The Yellowknife Misadventures
I should start a t-shirt slogan company, but who would buy shirts that read 'I survived a weekend with my family and all I got was this lousy t-shirt'?
Well, gimme the t-shirt all the same! Where was I? Well, yours truliest woke up at an ungodly hour on Wednesday morning to get to the airport to fly to....Yellowknife. I know, I know...you must be in shock and awe, but please try to contain your obvious envy.
My sister and brother-in-law decided to go AWOL to Vegas this for the long weekend, and I was flown up there at no expense to myself to care for the boys. I arrived early Wednesday morning and was picked up by mum, with whom I spent the day until it was time to go to Karyne's to start the adventure. Prior to my arrival, Karyne and Scott had put together a schedule/dossier of details about taking care of them, school/babysitters, etc. Mum found this funny, seeing as how she had managed to raise kids herself and seemed to know how to take care of kids.
Karyne and Scott breezed out to the airport shortly after we got there, and the games officially began. The boys are good kids, meaning both that they are well behaved much of the time AND they are good at being kids...really. They played, ran, made messes, fought the rules, used their outside voices inside, etc. But they were a lot better then I had expected so I can't really complain. Yay me. They just made me really stop and think about procreation, and how I just really should not.
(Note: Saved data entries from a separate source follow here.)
compound & symmetry & case & method & remark & magnetic moment [μB/atom] & measured \\
\hline
MnZnO$_2$ & No. 115 & - & DFT-PBEsol & - & 1.24 & - \\
B2 NiMn & Pm-3m & +4.5% uniaxial strain along [001], other dimensions held & DFT-PBEsol & - & 2.19 & - \\
YCoSi & No. 129 & - & WC & - & 0.00 & - \\
RhAu & No. 141 & same cell size and shape as RhPt & r2SCAN+D3(BJ) & - & 0.51 & - \\
NbFePtPd & I-4m2 & on the lattice of VFePtPd & mBEEF & - & 0.47 & - \\
infinite-layer LaNiO$_2$ & - & -3% (100) biaxial strain & WC & - & 0.00 & - \\
ZrTiVN$_3$ & No. 149 & - & DFT-HSE06 & - & 0.33 & - \\
NaAgFeBr$_4$ & No. 10 & - & WC & - & 0.57 & - \\
TaTi$_2$CN$_2$ & No. 8 & - & DFT-HSE06 & - & 0.39 & - \\
TaV$_2$MoSe$_6$ & No. 146 & under 5 GPa & DFT-r2SCAN & doubtful & 0.30 & - \\
FeCo2Ga & Fm-3m & +2.4% biaxial strain in the (001) plane, other dimensions held & DFT-r2SCAN & - & 1.33 & unstrained FeCo2Ga (Fm-3m): saturation moment per atom = 1.3 μB (low temperature compared to Tc, SQUID magnetometry) \\
NbCo$_5$ & No. 189 & - & DFT-HSE06 & doubtful: the cell isn't fully relaxed & 1.38 & - \\
Mn$_3$HgTe$_4$ & No. 1 & +1.5% uniaxial strain parallel to [010] & HSE12s & - & 0.00 & - \\
RuFeO$_3$ & No. 38 & - & PBEsol+SOC & not the ground state & 0.66 & - \\
Y$_2$CrN & No. 12 & - & DFT (LDA) & - & 0.85 & - \\
NaScMnCl6 & P312 & - & revPBE0 & - & 0.56 & - \\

{"formula": "TiIrO4", "sg": "Cmmm, orthorhombic", "xc": "r2SCAN", "interband ε2 (3 eV)": 6.1, "interband ε2 (5 eV)": 6.1}
{"formula": "La2Rh5Zn2In", "sg": "P4/mbm, tetragonal", "xc": "r2SCAN", "mean Bader charge (La) [e]": 1.47, "mean Bader charge (Rh) [e]": -0.73, "mean Bader charge (Zn) [e]": 0.13, "mean Bader charge (In) [e]": 0.44}
{"formula": "YCuP2", "sg": "Fmm2, orthorhombic", "xc": "r2SCAN", "colour CIELAB (L*)": 71, "colour CIELAB (a*)": -1, "colour CIELAB (b*)": -3, "colour CIELAB (C*)": 3}
{"formula": "PuMn2Si2", "sg": "I4/mmm, tetragonal", "xc": "r2SCAN", "unscreened plasma energy of free electrons [eV]": 1.52, "lowest plasmon [eV]": 16.25, "sunlight absorbed by an opaque piece [%]": 48, "daylight through a 10 nm film [%]": 23, "mean interband ε2 from 800 to 2500 nm": 29}
{"formula": "Sc6CSe3", "sg": "P2_1/c, monoclinic", "xc": "r2SCAN", "electrons per atom (filled shells, Sc 3d)": 1.9, "band centre from the Fermi level (filled shells, Sc 3d) [eV]": -2.13, "electrons per atom (filled shells, C 2p)": 3.5, "band centre from the Fermi level (filled shells, C 2p) [eV]": -2.77, "electrons per atom (filled shells, Se 4p)": 4.7, "band centre from the Fermi level (filled shells, Se 4p) [eV]": -5.07}
{"formula": "KBeSbSe3", "sg": "P2_1/m, monoclinic", "xc": "r²SCAN+rVV10", "energy above hull [meV/atom]": 60, "cohesive energy [eV/atom]": 3.41, "density [g/cm³]": 4.04, "formation energy with spin-orbit coupling [eV/atom]": -0.791}
{"formula": "La2Y3Ir2", "sg": "C2/m, monoclinic", "xc": "r2SCAN", "theoretical band gap with spin-orbit coupling [eV]": 0.00}
{"formula": "Ce3Co11B4", "sg": "P6/mmm, hexagonal", "xc": "r²SCAN + SOC", "magnetic anisotropy constant [MJ/m³]": -0.58, "magnetic anisotropy energy [meV per magnetic atom]": -0.070, "spin magnetisation [T]": 0.39, "measured": "saturation moment per atom = 0.271 μB (20 K, neutron diffraction)"}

Formula  System  Method  Remark  Fermi level above the amorphous Al2O3 VBM at which charge states 0 and -1 have equal formation energy [eV]
H_i point defect near the interface of a-Al2O3 on a-SiO2  on the a-Al2O3 side, 2.5 Å from interface 2, bonds: 1 O at charge +1, 2 Al at charge -1  HISS  one site in one model; a metastable level in HSE06; the same calculation in HSE06 missed its lab check  2.66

SnSiGe (No. 8), (100)-plane biaxial strain: +1.6%, cell clamped out of plane
functional: DFT (r2SCAN)
E(ε) − E(0): 6.453 meV/atom
average in-plane stress (tensile positive): 2.448 GPa

WMoO6 (No. 38), sheared by +1.2% between the [100] and [010] axes
functional: DFT (PBEsol)
E(ε) − E(0): 0.385 meV/atom
shear stress component: 0.740 GPa

InCu7O4 (No. 12), (001) biaxial strain, ε = +0.75%
functional: DFT (r2SCAN)
E(ε) − E(0): 0.125 meV/atom
average in-plane stress (tensile positive): 0.328 GPa

Ga3AlO6 (No. 8), (010) biaxial strain, ε = -1%
functional: MACE-MPA-0+D3(BJ) (machine-learned potential)
E(ε) − E(0): 2.362 meV/atom
average in-plane stress (tensile positive): -3.714 GPa

Fe2CoPd (No. 123), (001)-plane biaxial strain: -3.6%, cell clamped out of plane
functional: DFT (PBE)
remark: doubtful
E(ε) − E(0): 40.87 meV/atom

Sn5Sb (Cm), +3.38% shear strain between [010] and [100]
functional: PET-OMAD-S (machine-learned potential)
E(ε) − E(0): 1.402 meV/atom
shear stress component: 0.506 GPa

Hf2Ti2C3N (No. 160), uniaxial [1-100] strain of +1.6%
functional: PET-OMAD-S (machine-learned potential)
E(ε) − E(0): 3.407 meV/atom
applied uniaxial stress (σ > 0 for tension): 6.267 GPa

α-Si3N4 (No. 159), sheared by +3% between the [11-20] and [0001] axes
functional: DFT (PBE)
E(ε) − E(0): 3.738 meV/atom
shear stress component: 3.729 GPa

CdHgZn2S4 (No. 156), (0001) biaxial strain, ε = -1%
functional: Stillinger-Weber (force field)
E(ε) − E(0): 2.029 meV/atom
average in-plane stress (tensile positive): -1.458 GPa

ε-GaSe, uniaxial ε_[11-20] = +2.4%, ε⊥ = 0
functional: PBE+D3(BJ)
E(ε) − E(0): 3.591 meV/atom
applied uniaxial stress (σ > 0 for tension): 2.076 GPa

InGa2Al2As5 (Cm), +2% biaxial strain in the (001) plane, other dimensions held
functional: DFT (PBE)
E(ε) − E(0): 8.209 meV/atom
average in-plane stress (tensile positive): 2.612 GPa

Sr2GaNbO6 (No. 123), sheared by +1.2% between the [100] and [001] axes
functional: DFT (PBE)
E(ε) − E(0): 0.514 meV/atom
shear stress component: 1.054 GPa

DFT results

Crystal & Symmetry & Case & Theory & Longest Se–neighbour distance in the first coordination sphere [Å] & (V − V_0)/V_0 [%] \\
\hline
C₂N₂Se₃ & No. 62 & under 1 GPa pressure & r²SCAN+D3(BJ) & 2.349 & -6.178 \\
Computed values

Formula	System	Method	Remark	Isotropic ¹⁷O hyperfine coupling [MHz]	Principal ¹⁷O hyperfine value (smallest in size) [MHz]	Principal ¹⁷O hyperfine value (middle in size) [MHz]	Principal ¹⁷O hyperfine value (largest in size) [MHz]
amorphous InGaZnO₄ with a low mass density of 5.24 g cm⁻³	O atom (neighbours Ga at 1.84 Å (which has 3 O), Zn at 1.88 Å (4 O), In at 2.15 Å (6 O), In at 2.61 Å (7 O); 2.95 Å from the defect) at an O vacancy (charge +1; the missing O was bonded to 1 In, 2 Ga and 1 Zn; nearest metals Ga at 1.8 Å, Ga at 1.9 Å, In at 2.7 Å, Zn at 2.9 Å and Zn at 3.7 Å)	LAK on r²SCAN geometries	not checked against measurements; a learned potential made the glass; this form is never the stable one in HSE06	-49.4	-38.0	-38.5	-71.5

Simulation summary

r2SCAN+rVV10 run on initially clean Cu(100) after adsorption of 7.9 Br atoms per nm², removal of one surface atom as Cu(g), 1.01 nm² cell (remark: not checked against measurements; an upper bound) finished: removal energy at the easiest site found, with any ligands taken from the surface = 4.53 eV
rev-vdW-DF2//r2SCAN+rVV10 run on H-capped Si(100)-(2×1) dimer surface, one H per dimer atom, after I substitution of 6.8 H per square nanometre, removal of one surface atom as SiI4(g), 1.18 nm² cell (remark: not checked against measurements; an upper bound) finished: removal energy at the easiest site found, with any ligands taken from the surface = 5.33 eV
RPBE//r2SCAN+rVV10 run on initially bare Al(110), after adsorbing 13.3 O per nm², removal of one surface atom as Al(g), 0.90 nm² cell (remark: not checked against measurements; a rebuilt layer, which a real surface needn't reach; an upper bound) finished: removal energy at the easiest site found, with any ligands taken from the surface = 3.94 eV
rev-vdW-DF2//r2SCAN+rVV10 run on initially bare α-Al2O3(0001), after adsorbing 5.1 HCl per nm², removal of one surface atom as AlCl3(g), 1.37 nm² cell (remark: not checked against measurements; an upper bound) finished: removal energy at the easiest site found, with any ligands taken from the surface = 5.81 eV
r2SCAN+rVV10 run on rearranged, initially bare monoclinic HfO2(001) surface in which 5.7 O atoms per nm² have each been replaced by 2 F, removal of one surface atom as HfF4(g), 1.05 nm² cell (remark: not checked against measurements; an upper bound) finished: removal energy at the easiest site found, with any ligands taken from the surface = 4.99 eV
HSE06//r2SCAN+rVV10 run on H-terminated Si0.5Ge0.5(100)-(2×1) (one H per dimer atom) after adsorption of 19.6 O atoms/nm², removal of one surface atom as SiH(g), 1.23 nm² cell (remark: not checked against measurements; a rebuilt layer, which a real surface needn't reach; an upper bound; one random arrangement of the alloy) finished: removal energy at the easiest site found, with any ligands taken from the surface = 7.72 eV
RPBE//r2SCAN+rVV10 run on initially bare amorphous InGaZnO4, after replacing 3.4 O per nm² by 2 Br each, removal of one surface atom as GaBr3(g), 1.16 nm² cell (remark: not checked against measurements; a rebuilt layer, which a real surface needn't reach; an upper bound; one patch of a glass that a learned potential made) finished: removal energy at the easiest site found, with any ligands taken from the surface = 0.56 eV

Calculated properties

Al₂ZnHf (space group No. 123) by DFT-r2SCAN → resistivity from phonons at 300 K (in the basal plane) 6.684 μΩ cm, resistivity from phonons at 300 K (along c) 5.662 μΩ cm, electron-phonon coupling constant λ 0.187, electrons' mean free path at 300 K 23.54 nm
W₂MoH₃ (space group No. 63) by DFT-PBEsol → longitudinal speed of sound in a polycrystal 5.962 km/s, transverse speed of sound in a polycrystal 3.374 km/s, elastic Debye temperature 543.9 K
AgBaC₂ (space group No. 123) by DFT (LDA) (remark: doubtful) → mean Fermi velocity 2.386 10⁵ m/s
Ga₂SrO₄ (space group No. 227) by HISS → calculated band gap 4.73 eV; vs experiment: Ga2SrO4 (phase not stated): optical gap 4.7 eV (optical absorption)
Ru₆YP₄ (space group No. 187) by PET-OMAD-S (machine-learned potential) → formation energy -0.83 eV/atom
CuAuZr₄ (space group No. 65) by DFT-r2SCAN → density of states within about 0.2 eV of the Fermi level 0.570 states/eV per atom, Drude plasma energy (mean over directions) 3.343 eV, resistivity times mean free path, ρλ (mean over directions) 18.84 10⁻¹⁶ Ω m²
monoclinic Ag₂CO₃ by DFT-HSE06 → calculated smallest direct gap 2.804 eV
HfTiMnNi (space group P4mm) by DFT-PBEsol → density of states within about 0.2 eV of the Fermi level 0.752 states/eV per atom, mean Fermi velocity 3.254 10⁵ m/s, shear modulus (Hill average) 58.83 GPa, Young's modulus (Hill average) 159.0 GPa, elastic constant C11 291.7 GPa, elastic constant C12 109.5 GPa
3R-Lu₂CCl₂, P = 4.5 GPa by HSE06+D3(BJ) (remark: without LO-TO splitting) → highest zone-center phonon frequency 591 cm-1
Si (space group No. 12), uniaxial strain ∥ [100]: -1% by DFT-r2SCAN → longest distance from Si to its first shell of neighbours 2.405 Å, mean transverse strain 0.209 %
Rb₄SeTe (space group No. 166) by PET-OMat-S+D3(BJ) (machine-learned potential) → lowest optical phonon at the zone centre (negative if imaginary) 34.81 cm⁻¹
HfNa₂SeO₆ (space group No. 148), in the unit cell of Na₂HfTeO₆ by DFT-r2SCAN → lowest optical phonon at the zone centre (negative if imaginary) 57.00 cm⁻¹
Calculated properties

Q: What does PBEsol give for the (1 1 0) AlNiRuTi surface [P4mm, #99] (4.3 Å thin film)?
A: The density of electronic states g(E) within roughly 0.2 eV on either side of the Fermi level is 0.747 states/eV per atom.

Task: estimate the BLYP result for AlRh3 [P6_3/mmc, #194].
Answer: density of electronic states g(E) within roughly 0.2 eV on either side of the Fermi level 0.795 states/eV per atom

Task: estimate the PBE result for the (0 0 1) GaV4S8 surface [F-43m, #216] (14.6 Å thin film).
Answer: density of electronic states g(E) within roughly 0.2 eV on either side of the Fermi level 0.317 states/eV per atom, spin polarisation near the Fermi level -66.34 % and maximum local spin moment 1.353 μ_B

Q: What does PBE give for the (11-20) surface of TaNbC2 [R-3m] (9.5 Å film)?
A: The density of electronic states g(E) within roughly 0.2 eV on either side of the Fermi level is 0.385 states/eV per atom.

Task: estimate the PBE result for the (0 1 0) Zn2PdPt surface [Cmcm, #63] (8.1 Å thin film) (remark: doubtful).
Answer: density of electronic states g(E) within roughly 0.2 eV on either side of the Fermi level 0.356 states/eV per atom

Q: What does r2SCAN give for a (11-20) film of TaTiC (about 9 Å thick, with vanadium in place of the outermost tantalum)?
A: The density of electronic states g(E) within roughly 0.2 eV on either side of the Fermi level is 0.727 states/eV per atom.

Task: estimate the PBE result for the (10-10) MoTiN2 surface [P-3m1, #164] (7.3 Å thin film).
Answer: density of electronic states g(E) within roughly 0.2 eV on either side of the Fermi level 0.569 states/eV per atom

Q: What does PBE give for the (11-20) surface of LuRuS2 [R-3m] (3.9 Å film)?
A: The density of electronic states g(E) within roughly 0.2 eV on either side of the Fermi level is 0.977 states/eV per atom.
Calculated properties

compound	space group	case	method	remark	result
Zr4GeP2	P21/m	Zr_Ge^{×}, 28-atom supercell, referenced to the pure elements	MS-PBEl	doubtful: it includes the strain energy of another functional's geometry	formation energy 3.62 eV
TiAl2	Cmmm	-	HSE12s	-	density of states within about 0.4 eV of the Fermi level 0.349 states/eV per atom
ScV2B6	P6/mmm	-	SevenNet-l3i5 (machine-learned potential)	-	shear modulus (Hill average) 157.7 GPa; Young's modulus (Hill average) 392.6 GPa; elastic constant C11 531.2 GPa; elastic constant C12 173.2 GPa; elastic constant C13 135.2 GPa; elastic constant C33 389.9 GPa
Zr5CuSb3	P63/mcm	-	BEEF-vdW	-	density of states within about 0.4 eV of the Fermi level 0.625 states/eV per atom
LuBiO3(11-20) surface	R3c	5.9 Å thick	HSE06 hybrid DFT	-	theoretical smallest direct gap 4.297 eV
1T-ZrTe2	P-3m1	Mg substituting for Zr, 1 in 9	LDA (VWN)	doubtful	density of states within about 0.4 eV of the Fermi level 0.334 states/eV per atom
CoMoP2(10-10) surface	P63/mmc	14.2 Å thick	N12	doubtful: it includes the strain energy of another functional's geometry	surface energy 2.20 J/m2
Sc5CuSe8	F-43m	-	PET-MAD-S 1.6 (machine-learned potential)	-	shear modulus (Hill average) 21.86 GPa; Young's modulus (Hill average) 58.79 GPa; elastic constant C11 82.82 GPa; elastic constant C12 53.34 GPa; elastic constant C44 28.46 GPa; highest zone-centre vibration of the computed cell 290.7 cm⁻¹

And everyone who knows either me or Yellowknife, knows that it's not the place for me to be. In the course of the 4 days I was mobile, I had covered every part of town several times. The boredom of a Friday night in Yellowknife is enough to make one want to get in the car and drive....far, far, far away to a better place...like hell.
While at the pool, I spotted a certain ex-boyfriend, and never have I been so glad that Brady and Austin are gadabout boys who need to be henpecked into doing things, so I didn't have to make overly-awkward conversation with a man whose heart I had broken and with whom I've never made any attempts to be friends. Call it the coward's way, but when I saw him, I turned and ran the other way, and if he recognized me, he made no attempts at contact either, so we'll just shudder a bit and forget about it.
Some minor fights, a few bumps and another ungodly early morning flight later, I was back in Edmonton. But wait...where was Rod?
My flight was due to land at 11:45 am, so when we landed at 11:30, I wasn't too concerned that he wasn't at the airport. I called his cell and left a message, and then sat and waited. And waited. And waited. I tried the cell a few more times, but I knew by then that he'd probably forgotten it. I called Jette and Chris to see if maybe they knew where he was (as I wouldn't put it past him to forget, but this was ridiculous), and no, there was still now Rod. 11:45...11:55...12:00....12:10...12:15. By this time, I was on the ground for 45 minutes without any way to find him. I was upset, tired, cranky and hungry. I moved over to the central part of the arrivals terminal so that I could see him if he came.
Well, at 12:20, Rod comes walking up to me just as I'm on the phone leaving him a nasty message. He had been at the airport since 11:45. He didn't check the old terminal, for if he had, he would have seen me sitting there looking abandoned and mad. He did not think to ask information if my flight had landed or to have me paged (I considered having him paged, but I gave him the benefit of the doubt and didn't). He was upstairs on the departures level. Having a hamburger.
Well, I called Chris back to inform him that Rod was, in fact, alive and well, and not stuck in a ditch in the downpour by the highway. Chris wanted to know why Rod hadn't thought to use a payphone to try to call *me* on my cell. I received a sanction to hit Rod because he was late, forgetful and had the common sense of a Goat.
Gawd, it's good to be home. Or something.